See, that’s reasoning politically when there’s no reason to do so. It does not matter whether clergy and laity support this or that party - neutrality means that their conscience must be formed according to the Catholic teaching, which is non-partisan.
Which means in some areas it appears to be liberal, in other areas it appears to be conservative. That’s why politicizing creates such a huge division within the Catholic laity.
You mean “the Catholic position”. There is no “Vatican” or “bishop’s” position when they teach in the name of the Church. If they opine as individual American citizens, that’s a whole different story. But from the pulpit one should only hear the Church speaking.
You do make a good point when you mention parties bent on wiping the Church away. We’ve seen this in several countries, with right-wing and left-wing dictatorships. If you study the Italian example, where the Church confronted the strongest Communist party in the entire European region after the War, you will realize that a lot of trouble was stirred when clerics began to take political positions instead of being the neutral voice of the Church.

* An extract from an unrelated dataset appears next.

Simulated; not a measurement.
{"material": "amorphous Ge₂₇In₁₈Se₅₅", "family": "selector and phase-change alloys", "design": {"base": "Se", "second": "In", "second_percent": 18, "third": "Ge", "third_percent": 27, "fourth": null, "fourth_percent": 0}, "nominal_atomic_percent": {"Ge": 27.0, "In": 18.0, "Se": 55.0}, "method": "One cell of this glass, which learned potentials quenched from the melt and DFT then relaxed. One cell's values scatter about the glass's. The melts were cooled under a load, which was chosen to bring six trial glasses near their measured densities. So fast a quench leaves more disorder than a real glass has, and the composition may really crystallise or unmix. VASP then calculated the cells in r²SCAN+rVV10 at one k-point, without spin. A cell counts as relaxed if no force is over 0.15 eV/Å. A learned potential proposes how the ions follow a strain or a field, and directions in which it slides are pinned. That can leave one cell's modulus a fifth too high. The moduli are Voigt's averages, an upper bound. Neighbours are counted within 0.4 Å of the sum of their covalent radii but not across four-membered rings, and their means are over the atoms. The mean bond length averages each kind of bond's median. The formation energy is from the elements' crystals and molecules, whose runs had their own cutoff and k-meshes, with no correction. The electrons' responses are plain r²SCAN's. The spectrum is of independent electrons on a finer mesh, with the empty bands raised by HSE06's shift. Tauc's line is fitted where α is 100,000 to 400,000 per cm. The index is at 1550 nm, from that spectrum alone. The index leaves out the defects' absorption, below the Tauc gap or under 0.25 eV in r²SCAN. A nearly gapless cell's index can be a fifth from the others'.", "check_against_measurements": {"summary": "Against measurements on chalcogenide films and glasses, this method's mean error, and its root-mean-square error in a change, were: density 3% low and 4% (32 cases, and 1 with no value); Young's modulus 14% low and 20% (32 cases); index 7% high and 11% (18 cases); dielectric constant κ 4% high and 24% (8 cases, and 2 with no value); Tauc gap 22% low and 29% (27 cases). Over amorphous materials of all sorts, they were 1% high and 2% for 50 bond lengths, and 1% high and 13% for 53 coordination numbers. Between like materials the Tauc gap did no better than predicting no change. There were too few cases to judge dielectric constant κ. No formation energy or thermal conductivity was compared.", "properties": {"density": {"bar": "met", "least_change_taken_as_resolved": "10%"}, "Young's modulus": {"bar": "missed, with an error in a change of 20%, against a bar of 13% and 44% for predicting no change", "least_change_taken_as_resolved": "22%"}, "refractive index": {"bar": "missed, with an error in a change of 11%, against a bar of 3.5% and 22% for predicting no change", "least_change_taken_as_resolved": "13%"}, "mean bond length": {"bar": "missed, with an error in a change of 2.7% among films, against a bar of 2% and 22% for predicting no change", "least_change_taken_as_resolved": "4%"}, "mean coordination number": {"bar": "missed, with an error in a change of 13% (15% among films), against a bar of 10% and 69% for predicting no change", "least_change_taken_as_resolved": "17%"}}, "failed": {"Tauc gap, between like materials": "an error in a change of 29%, against a bar of 9% and 24% for predicting no change"}}, "atoms_in_the_cell": {"Ge": 27, "In": 18, "Se": 55}, "density_g_per_cm3": 5.115, "youngs_modulus_gpa": 31.53, "mean_coordination": 3.26, "mean_bond_length_angstrom": 2.599, "formation_energy_ev_per_atom": -0.341, "bulk_modulus_gpa": 25.116, "shear_modulus_gpa": 12.214, "failures": [], "structure_from_the_learned_potential": {"cubic_cell_side_angstrom": 14.047, "positions_angstrom": {"Ge": [[1.793, 9.275, 6.154], [9.365, 7.286, 10.377], [3.331, 3.724, 3.068], [7.795, 3.464, 11.676], [2.615, 7.425, 12.224], [2.842, 5.747, 8.284], [9.669, 10.045, 4.002], [8.033, 3.44, 1.446], [5.321, 10.27, 10.549], [3.269, 10.709, 0.408], [11.884, 2.039, 9.638], [8.523, 6.664, 2.991], [6.442, 3.158, 9.356], [11.575, 3.642, 1.325], [8.989, 10.444, 11.466], [9.959, 3.239, 8.369], [3.732, 5.909, 10.608], [0.774, 11.255, 3.694], [2.328, 1.807, 4.418], [6.417, 6.37, 8.104], [1.924, 11.169, 8.918], [0.99, 11.383, 1.229], [11.833, 12.239, 10.07], [8.594, 7.114, 0.591], [3.271, 9.844, 12.077], [0.111, 5.608, 4.525], [10.303, 0.36, 0.89]], "In": [[8.592, 10.349, 7.548], [6.88, 13.71, 8.577], [13.201, 9.056, 11.415], [1.6, 7.581, 2.074], [13.14, 5.806, 9.299], [2.744, 2.485, 0.343], [13.647, 2.999, 6.912], [13.715, 0.575, 12.812], [6.277, 1.429, 2.215], [7.769, 11.211, 1.232], [13.613, 0.652, 2.408], [1.72, 13.602, 5.955], [6.007, 13.365, 12.826], [6.169, 2.042, 5.787], [5.309, 7.429, 1.374], [11.917, 8.203, 1.799], [7.342, 12.839, 4.942], [1.709, 2.665, 10.338]], "Se": [[4.484, 6.568, 6.725], [8.26, 1.461, 10.099], [5.133, 0.06, 4.219], [5.577, 1.703, 13.749], [2.163, 0.406, 2.395], [3.641, 9.318, 2.35], [8.485, 12.412, 12.98], [2.832, 11.437, 4.878], [8.419, 0.728, 6.346], [2.143, 3.418, 7.804], [7.097, 5.326, 0.061], [9.295, 12.012, 9.489], [11.49, 0.347, 11.417], [0.951, 7.032, 7.914], [7.47, 4.327, 7.369], [5.032, 12.802, 10.535], [13.172, 12.757, 0.57], [5.008, 1.552, 8.094], [1.993, 0.539, 11.804], [5.698, 3.715, 3.788], [11.803, 4.783, 7.239], [8.488, 7.694, 7.852], [9.679, 2.609, 13.819], [11.443, 10.866, 12.204], [3.199, 6.225, 0.228], [0.076, 2.982, 4.363], [0.309, 6.794, 11.994], [13.437, 12.949, 4.65], [10.464, 11.108, 5.902], [2.595, 5.869, 4.117], [3.694, 9.617, 8.768], [5.993, 6.662, 10.429], [10.3, 7.723, 4.215], [8.31, 13.714, 2.307], [10.715, 7.064, 13.72], [3.745, 3.755, 11.533], [7.311, 10.395, 3.799], [13.257, 0.784, 8.133], [9.703, 4.734, 10.446], [13.746, 2.64, 0.336], [5.08, 12.177, 0.947], [6.318, 11.534, 7.111], [2.544, 13.381, 8.417], [0.14, 10.51, 7.561], [0.087, 9.269, 0.459], [10.56, 10.637, 1.91], [13.361, 3.658, 10.872], [0.023, 9.037, 4.224], [11.213, 1.601, 2.884], [13.508, 5.986, 2.104], [1.188, 10.934, 11.292], [11.643, 7.984, 9.474], [7.077, 8.856, 13.958], [9.331, 4.475, 3.281], [6.369, 7.113, 3.755]]}}, "structure_relaxed_by_dft": {"cubic_cell_side_angstrom": 13.955, "positions_angstrom": {"Ge": [[1.752, 9.158, 6.261], [9.244, 7.388, 10.335], [3.17, 3.707, 3.16], [7.032, 3.807, 10.804], [2.757, 7.384, 12.118], [2.528, 5.312, 8.306], [9.584, 9.913, 3.898], [7.75, 3.183, 1.227], [5.377, 10.346, 10.49], [3.287, 10.699, 0.487], [11.463, 1.949, 9.661], [8.503, 6.493, 2.988], [5.929, 3.843, 8.398], [11.226, 3.638, 1.577], [9.119, 10.448, 11.375], [9.554, 3.399, 8.186], [3.768, 5.93, 10.386], [0.806, 11.158, 3.796], [2.519, 1.719, 4.655], [6.33, 7.008, 7.313], [1.882, 11.069, 8.98], [1.022, 11.314, 1.348], [12.06, 12.109, 10.215], [8.609, 7.004, 0.583], [3.369, 9.827, 12.084], [0.138, 5.645, 4.544], [10.266, 0.371, 1.051]], "In": [[8.852, 10.405, 7.593], [6.849, 13.922, 8.431], [13.236, 8.892, 11.48], [1.708, 7.52, 2.105], [12.885, 5.649, 9.211], [2.674, 2.734, 0.294], [13.23, 2.768, 6.846], [13.639, 0.581, 12.894], [5.333, 0.656, 2.12], [7.538, 11.242, 1.207], [13.584, 0.825, 2.526], [1.73, 13.509, 6.099], [6.597, 13.853, 12.2], [6.383, 2.043, 5.424], [5.41, 7.303, 1.313], [11.884, 8.074, 1.842], [7.709, 12.727, 4.933], [1.568, 2.691, 10.65]], "Se": [[4.383, 5.079, 6.856], [7.964, 1.4, 10.399], [5.178, 13.71, 4.56], [5.68, 1.81, 13.724], [2.379, 0.487, 2.469], [3.781, 9.279, 2.356], [8.62, 12.337, 12.97], [2.825, 11.273, 5.04], [8.593, 0.894, 6.282], [1.716, 3.011, 8.046], [7.089, 5.315, 13.836], [9.6, 12.077, 9.467], [11.43, 0.243, 11.517], [0.779, 6.69, 7.644], [7.575, 4.684, 6.76], [5.043, 12.833, 10.404], [13.125, 12.703, 0.789], [4.968, 1.695, 7.632], [2.05, 0.519, 11.964], [5.611, 3.33, 3.26], [11.49, 4.695, 7.11], [8.844, 7.831, 7.859], [9.74, 2.501, 13.725], [11.519, 10.702, 12.309], [3.266, 6.177, 0.225], [0.196, 2.949, 4.415], [0.511, 6.648, 11.933], [13.42, 12.931, 4.664], [10.351, 11.316, 5.611], [2.625, 6.015, 4.22], [3.689, 9.545, 8.774], [5.951, 6.792, 9.877], [10.246, 7.622, 4.26], [8.087, 13.741, 2.294], [10.75, 6.901, 13.656], [3.896, 3.754, 11.34], [7.234, 10.289, 3.737], [12.607, 0.582, 7.979], [9.381, 4.807, 10.275], [13.636, 2.664, 0.477], [5.064, 12.274, 0.546], [6.551, 11.573, 7.169], [2.36, 13.321, 8.585], [0.077, 10.362, 7.676], [0.157, 9.189, 0.548], [10.53, 10.457, 1.843], [13.033, 3.647, 10.926], [0.011, 8.949, 4.295], [11.082, 1.564, 3.127], [13.505, 5.913, 2.082], [1.241, 10.848, 11.356], [11.667, 7.931, 9.564], [7.112, 8.818, 13.85], [9.207, 4.302, 3.332], [6.313, 6.865, 3.735]]}}, "run_times": ["melt and quench on a learned NEP in LAMMPS, and an anneal on PET-MAD-S 1.6, 6 runs (100 atoms): 1,103 to 1,279 s each on 4 vCPUs (AMD EPYC).", "r²SCAN+rVV10 relaxation in VASP, 6 runs (100 atoms): 438 to 1,616 s each on 16 vCPUs (AMD EPYC, Intel Xeon).", "r²SCAN response to a field in VASP, 4 runs (100 atoms): 1,262 to 2,016 s each on 16 vCPUs (AMD EPYC, Intel Xeon).", "r²SCAN+rVV10 force constants in VASP, 4 runs (100 atoms): 427 to 740 s each on 16 vCPUs (AMD EPYC, Intel Xeon).", "r²SCAN+rVV10 elastic constants in VASP, 6 runs (100 atoms): 859 to 1,267 s each on 16 vCPUs (AMD EPYC).", "HSE06 levels in VASP, 4 runs (100 atoms): 117 to 308 s each on 16 vCPUs (AMD EPYC, Intel Xeon).", "r²SCAN optical spectrum in VASP, 4 runs (100 atoms): 350 to 540 s each on 16 vCPUs (AMD EPYC, Intel Xeon)."]}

For example, you had priests who dressed like laborers, participated to their strikes, and so forth. As a result, they alienated the landowners, industry owners, and almost every conservative layman. They were called “Bolshevik priests”.
Then you had priests who would always be seen at social gatherings with the landowners, industry owners, and so forth, and they always told the people not to stir up trouble, because communism is condemned by the church [true] and therefore they had to vote for the ABC Party [false!!! that’s a political stance]. These were called “Fascists” or “enemies of the people”, and sometimes they were attacked and even killed.

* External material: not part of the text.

C–H bond of the inhibitor's, whose carbon is bonded to C and Si", "equation": "[C₆H₁₄Si]H* + RuO₄ → [C₆H₁₄Si]ORuO₂(OH)*", "outcome": "DFT converged a saddle, which in the learned potential leads from the whole precursor to the products. On the way in between the inhibitors, the potential found no hump that lay above both its own top of the reaction and a level 1.1 eV under the gas.", "values": [{"quantity": "energy of the saddle, from the layer and the gas apart", "eV": {"r²SCAN+rVV10": 0.6, "HSE06-D3(BJ)": 0.58, "optB88-vdW": 0.56, "rev-vdW-DF2": 0.66}, "agreement": "The slab's 4 methods with dispersion agree on the sign, and span 0.10 eV, or 17% of r²SCAN+rVV10's value."}, {"quantity": "barrier, from the bound precursor to the saddle", "eV": {"r²SCAN+rVV10": 1.15, "HSE06-D3(BJ)": 1.15, "optB88-vdW": 1.14, "rev-vdW-DF2": 1.05}, "agreement": "The slab's 4 methods with dispersion span 0.10 eV, or 9% of r²SCAN+rVV10's value."}, {"quantity": "reaction energy with all the products on the surface, from the layer and the gas apart", "eV": {"r²SCAN+rVV10": -1.09, "HSE06-D3(BJ)": -1.78, "optB88-vdW": -0.91, "rev-vdW-DF2": -0.81}, "agreement": "The slab's 4 methods with dispersion agree on the sign, and span 0.97 eV, or 89% of r²SCAN+rVV10's value."}], "states": [{"state": "the reaction's top", "energy_eV": 0.6, "lengths_Å": {"H121–O145": 1.18, "C112–O146": 2.5, "C112–H121": 1.38}, "height_of_its_Ru_above_the_undisturbed_layer's_highest_heavy_atom_Å": -1.0, "bonded_neighbours_Å": {"C112": "H120 1.09, H121 1.38, C111 1.49, Si100 1.88", "H121": "O145 1.18, C112 1.38", "O145": "H121 1.18, Ru144 1.78", "O146": "Ru144 1.75"}, "bader_charges_e": {"C112": -0.77, "H121": 0.38, "O145": -0.77, "O146": -0.78}, "gap_eV": {"r²SCAN+rVV10": 1.31, "HSE06-D3(BJ)": 2.31}, "dipole_e_Å": -0.42}, {"state": "the products on the surface", "energy_eV": -1.09, "lengths_Å": {"H121–O145": 0.97, "C112–O146": 1.45, "C112–H121": 3.7}, "height_of_its_Ru_above_the_undisturbed_layer's_highest_heavy_atom_Å": -0.8, "bonded_neighbours_Å": {"C112": "H120 1.10, O146 1.45, C111 1.53, Si100 1.90", "H121": "O145 0.97", "O145": "H121 0.97, Ru144 1.89", "O146": "C112 1.45, Ru144 1.87"}, "bader_charges_e": {"C112": -0.22, "H121": 0.57, "O145": -0.98, "O146": -0.95}, "gap_eV": {"r²SCAN+rVV10": 1.53, "HSE06-D3(BJ)": 2.63}, "dipole_e_Å": -0.21}], "positions_Å": {"the reaction's top": "Si100 11.71 5.09 17.46; C111 13.18 2.49 17.31; C112 11.89 3.23 17.30; H120 11.28 2.95 16.45; H121 11.44 3.00 18.59; Ru144 9.52 1.96 19.48; O145 11.10 2.76 19.69; O146 9.71 2.08 17.74; O147 9.58 0.35 19.97; O148 8.27 2.95 20.00"}}], "rates": {"celsius": [150, 250, 350], "gas_pressure_Pa": 10, "log10_collisions_with_a_site_per_second": [4.3, 4.3, 4.2], "the_whole_molecule": {"vibrations": "estimated", "entropy_of_adsorption_J_per_mol_K_at_250_C_and_1_bar": -141, "desorption": {"log10_prefactor_per_second_at_250_C": 15.4, "arrhenius_activation_energy_eV_at_250_C": {"r²SCAN+rVV10": 0.44, "rev-vdW-DF2": 0.27, "optB88-vdW": 0.47, "HSE06-D3(BJ)": 0.46}, "log10_rate_constant_per_second": {"r²SCAN+rVV10": [10.2, 11.2, 11.9], "rev-vdW-DF2": [12.1, 12.8, "at once"], "optB88-vdW": [9.8, 10.9, 11.6], "HSE06-D3(BJ)": [9.9, 11.0, 11.7], "spread": [2.3, 1.9, null]}}, "log10_share_of_sites_taken_if_it_did_not_react": {"r²SCAN+rVV10": [-5.9, -6.9, -7.6], "rev-vdW-DF2": [-7.8, -8.5, -9.0], "optB88-vdW": [-5.5, -6.6, -7.4], "HSE06-D3(BJ)": [-5.6, -6.7, -7.4], "spread": [2.3, 1.9, 1.6]}}, "reactions": [{"equation": "O–H* + RuO₄ → O–RuO₃(OH)*", "note": "By r²SCAN+rVV10 at 150 °C its product mostly falls back, so its rate rests on the assumed further step, and would be higher if that is quicker.", "vibrations": "from the clean face and estimated", "over_its_transition_state_from_the_bound_molecule": {"log10_prefactor_per_second_at_250_C": 11.2, "log10_rate_constant_per_second": {"r²SCAN+rVV10": [-4.7, -1.7, 0.4], "rev-vdW-DF2": [-3.7, -0.9, 1.1], "optB88-vdW": [-5.2, -2.1, 0.1], "HSE06-D3(BJ)": [-7.5, -3.9, -1.5], "spread": [3.8, 3.0, 2.6]}}, "log10_rate_per_site_per_second_if_it_were_the_only_reaction": {"r²SCAN+rVV10": [-22.7, -20.7, -19.3], "rev-vdW-DF2": [-23.8, -21.6, -20.1], "optB88-vdW": [-22.6, -20.6, -19.2], "HSE06-D3(BJ)": [-24.5, -22.2, -20.5], "spread": [1.9, 1.6, 1.3]}}, {"equation": "[C₆H₁₄Si]H* + RuO₄ → [C₆H₁₄Si]ORuO₂(OH)*, where the inhibitor's group is in square brackets", "vibrations": "calculated and estimated", "over_its_transition_state_from_the_bound_molecule": {"log10_prefactor_per_second_at_250_C": 12.1, "arrhenius_activation_energy_eV_at_250_C": {"r²SCAN+rVV10": 1.02, "rev-vdW-DF2": 0.91, "optB88-vdW": 1.01, "HSE06-D3(BJ)": 1.02}, "log10_rate_constant_per_second": {"r²SCAN+rVV10": [-0.1, 2.2, 3.8], "rev-vdW-DF2": [1.2, 3.3, 4.7], "optB88-vdW": [0.0, 2.3, 3.9], "HSE06-D3(BJ)": [-0.1, 2.2, 3.8], "spread": [1.3, 1.1, 0.9]}}, "log10_reverse_rate_constant_per_second": {"r²SCAN+rVV10": [-5.8, -2.3, 0.1], "rev-vdW-DF2": [-3.2, -0.1, 1.9], "optB88-vdW": [-3.2, -0.2, 1.9], "HSE06-D3(BJ)": [-13.8, -8.7, -5.3], "spread": [10.6, 8.6, 7.2]}, "log10_chance_that_a_colliding_molecule_reacts_before_it_leaves": {"r²SCAN+rVV10": [-10.3, -9.0, -8.4], "rev-vdW-DF2": [-10.9, -9.8, -10.5], "optB88-vdW": [-9.8, -8.8, -9.6], "HSE06-D3(BJ)": [-10.0, -8.7, -7.8], "spread": [1.1, 1.1, 2.7]}, "log10_rate_per_site_per_second_if_it_were_the_only_reaction": {"r²SCAN+rVV10": [-6.0, -4.7, -4.2], "rev-vdW-DF2": [-6.6, -5.5, -6.2], "optB88-vdW": [-5.5, -4.5, -5.4], "HSE06-D3(BJ)": [-5.7, -4.5, -3.6], "spread": [1.1, 1.0, 2.6]}}]}}, "run_times": ["annealing of the layer with the learned potential PET-MAD and D3(BJ), 2 runs (143 to 164 atoms): 927 to 1,098 s each on 16 vCPUs (AMD EPYC).", "search for the precursor's poses on the layer with the learned potential PET-MAD and D3(BJ), 2 runs (148 to 169 atoms): 779 to 939 s each on 16 vCPUs (AMD EPYC).", "search for the precursor's reaction in the layer with the learned potential PET-MAD and D3(BJ), 4 runs (148 to 169 atoms): 2,128 to 2,922 s each on 16 vCPUs (AMD EPYC).", "r²SCAN+rVV10 relaxation of a molecule in the DFT code, with the learned potential PET-MAD choosing the steps (5 atoms): 27 s on 8 vCPUs (AMD EPYC).", "r²SCAN+rVV10 single point of a molecule in the DFT code, with a search for lower electronic states (5 atoms): 35 s on 8 vCPUs (AMD EPYC).", "r²SCAN+rVV10 relaxation, with the learned potential PET-MAD choosing the steps, 20 runs (143 to 169 atoms): 23 to 371 s each on 16 vCPUs (AMD EPYC, Intel Xeon).", "anneals by molecular dynamics, and relaxations with a learned potential, and not DFT, 8 runs (148 to 169 atoms): 119 to 260 s each on one shared H100.", "r²SCAN+rVV10 single point, with a search for lower electronic states, 12 runs (143 to 169 atoms): 50 to 494 s each on 16 vCPUs (AMD EPYC, Intel Xeon).", "r²SCAN+rVV10 search for a saddle in the DFT code, with the learned potential PET-MAD choosing the steps, 8 runs (148 to 169 atoms): 98 to 494 s each on 16 vCPUs (AMD EPYC, Intel Xeon).", "rev-vdW-DF2 single point, with a search for lower electronic states, 2 runs (143 to 164 atoms): 46 to 147 s each on 16 vCPUs (AMD EPYC, Intel Xeon).", "optB88-vdW single point, with a search for lower electronic states, 2 runs (143 to 164 atoms): 48 to 103 s each on 16 vCPUs (AMD EPYC, Intel Xeon).", "HSE06-D3(BJ) single point, with a search for lower electronic states, 2 runs (143 to 164 atoms): 325 to 497 s each on 16 vCPUs (Intel Xeon).", "rev-vdW-DF2 single point of a molecule in the DFT code, with a search for lower electronic states (5 atoms): 14 s on 8 vCPUs (AMD EPYC).", "optB88-vdW single point of a molecule in the DFT code, with a search for lower electronic states (5 atoms): 13 s on 8 vCPUs (AMD EPYC).", "HSE06-D3(BJ) single point of a molecule in the DFT code, with a search for lower electronic states (5 atoms): 16 s on 8 vCPUs (AMD EPYC).", "rev-vdW-DF2 single points on 5 structures in the DFT code, with a search for lower electronic states, 2 runs (148 to 169 atoms): 388 to 519 s each on 16 vCPUs (AMD EPYC).", "optB88-vdW single points on 5 structures in the DFT code, with a search for lower electronic states, 2 runs (148 to 169 atoms): 360 to 1,036 s each on 16 vCPUs (AMD EPYC, Intel Xeon).", "HSE06-D3(BJ) single points on 5 structures in the DFT code, with a search for lower electronic states, 2 runs (148 to 169 atoms): 1,945 to 3,366 s each on 16 vCPUs (AMD EPYC, Intel Xeon).", "r²SCAN+rVV10 force constants by finite differences in the DFT code, 4 runs (143 to 169 atoms): 423 to 1,995 s each on 16 vCPUs (AMD EPYC, Intel Xeon).", "r²SCAN+rVV10 force constants by finite differences in the DFT code (5 atoms): 96 s on 8 vCPUs (AMD EPYC)."]}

What was the proper stance to take? Simply to speak to both sides, reminding one side that the Social Doctrine of the Church does not leave room for the exploitation of the worker and of the immigrant, and reminding the other side that the Magisterium of the Church had condemned the Communist ideology because of x, y, and z, and that voting for the Communist party carried an automatic excommunication. This way, both sides would have seen the neutrality of the Church.
The only banner the Church should carry is the banner of the Cross.
Quite right. They started really leaving “the party of Lincoln” during the New Deal and where pouring out of it by the Civil Rights era. The “Party of Lincoln” had lost of confidence of the black voter and that continues largely to this day.
You got the decade wrong (more like the 1960s) but that’s almost exactly what happened.
The progressivism of northern democrats and LBJ was an absolute betrayal to them. No surprise though. For anyone with half an education on the dems, they’d tried to split into more northern and southern aligned parties several times in their history. The Dixiecrats, Southern Democrats, The American Independent Party of Wallace…
Them dems began in 1828. I don’t think there are any active political parties extant today since the founding of the country…
Where on earth do I argue the southern dems went rep because of Nixon? Exact post, pretty please?
Of course not! The actions of men long dead are payable by those long dead men and not their present sons.
It matters to the priest who is going to get up and give a homily and doesn’t want to alienate half his parishioners so they get mad, write to the Bishop, decide to stop attending his church, and most importantly, cut their donations in half.
Hate to sound mercenary but I am positive that most parish priests take this into account.